─── Page extract

Another firm that's in the middle of this issue at the moment is Airfix. In the past few years it's been releasing some really nice newly-tooled kits - at reasonable prices. At the same time, it's been reissuing 40- and 50-year-old kits in nice new boxes. There are so many Airfix 1/72 Spitfires available that I, for one, can't sort them out. (I think - I'm not sure - there are two different Airfix 1/72 Spitfire Mk.I's, one that's a couple of years old and one that dates from the 70's.) I'm a big Airfix fan, and I sympathize with the complexities of its current financial situation (long live Airfix), but....

──────

What you have to do
Using the text about Airfix kits, answer these short questions.
1. What kind of kits has Airfix been releasing at reasonable prices in the past few years?
2. How old are the kits it has been reissuing in nice new boxes?
3. Which company's current financial situation does the writer sympathize with?

─── Material provided

Within r²SCAN, Hf2PtAl3 [P6_3/mmc] is found to have a C11 of 275 GPa, a C12 of 84.7 GPa, a C13 of 91.5 GPa, a C33 of 301 GPa and a C44 of 105 GPa.
Within r²SCAN, Mg8AgZn2 [C2/m] is found to have a C44 of 34.7 GPa, a C55 of 15.7 GPa, a C66 of 28.3 GPa, a C15 of -9.8 GPa, a C25 of 1.1 GPa and a C35 of 5.0 GPa.
LaPt2Cu [R-3m] was studied in r²SCAN, where its C11 equals 247 GPa, its C12 equals 113 GPa, its C13 equals 102 GPa, its C33 equals 227 GPa, its C44 equals 41.0 GPa and its C14 equals 5.9 GPa.
CaLaGa3OS6 [P2_1] was studied in r²SCAN, where its C11 equals 110 GPa, its C12 equals 32.7 GPa, its C13 equals 32.2 GPa, its C22 equals 108 GPa, its C23 equals 47.8 GPa and its C33 equals 107 GPa.
Zr2Zn2Ga [Cmmm] was studied in r²SCAN, where its C11 equals 206 GPa, its C12 equals 68.9 GPa, its C13 equals 86.7 GPa, its C22 equals 205 GPa, its C23 equals 78.0 GPa and its C33 equals 162 GPa.
C2H3CuN4S [P2_1/c] was studied in r²SCAN+rVV10, where its C44 equals 16.5 GPa, its C55 equals 26.5 GPa, its C66 equals 17.2 GPa, its C15 equals -22.2 GPa, its C25 equals 3.1 GPa and its C35 equals -11.8 GPa.
C6H8BaN6O8 [P-1] was studied in r²SCAN+rVV10, where its C11 equals 39.1 GPa, its C12 equals 26.2 GPa, its C13 equals 28.1 GPa, its C22 equals 44.6 GPa, its C23 equals 31.1 GPa and its C33 equals 94.2 GPa.
MnNbO3 [P-1] was studied in r²SCAN+U, where its C45 equals 6.6 GPa, its C46 equals 2.8 GPa and its C56 equals 6.5 GPa.
Within r²SCAN, TiVP [Pnma] is found to have a C11 of 353 GPa, a C12 of 147 GPa, a C13 of 94.7 GPa, a C22 of 298 GPa, a C23 of 117 GPa and a C33 of 403 GPa.
MoMn2B4 [Immm] was studied in r²SCAN, where its C11 equals 580 GPa, its C12 equals 141 GPa, its C13 equals 115 GPa, its C22 equals 460 GPa, its C23 equals 125 GPa and its C33 equals 546 GPa.
Within r²SCAN, GdAu [Pm-3m] is found to have a C11 of 129 GPa, a C12 of 69.7 GPa and a C44 of 33.0 GPa.
BaMg2Au2Sn2 [R-3m] was studied in r²SCAN, where its C11 equals 122 GPa, its C12 equals 36.4 GPa, its C13 equals 26.0 GPa, its C33 equals 79.5 GPa, its C44 equals 20.2 GPa and its C14 equals 18.4 GPa.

──────

Task response
1. Some really nice newly-tooled kits.
2. 40 and 50 years old.
3. Airfix's.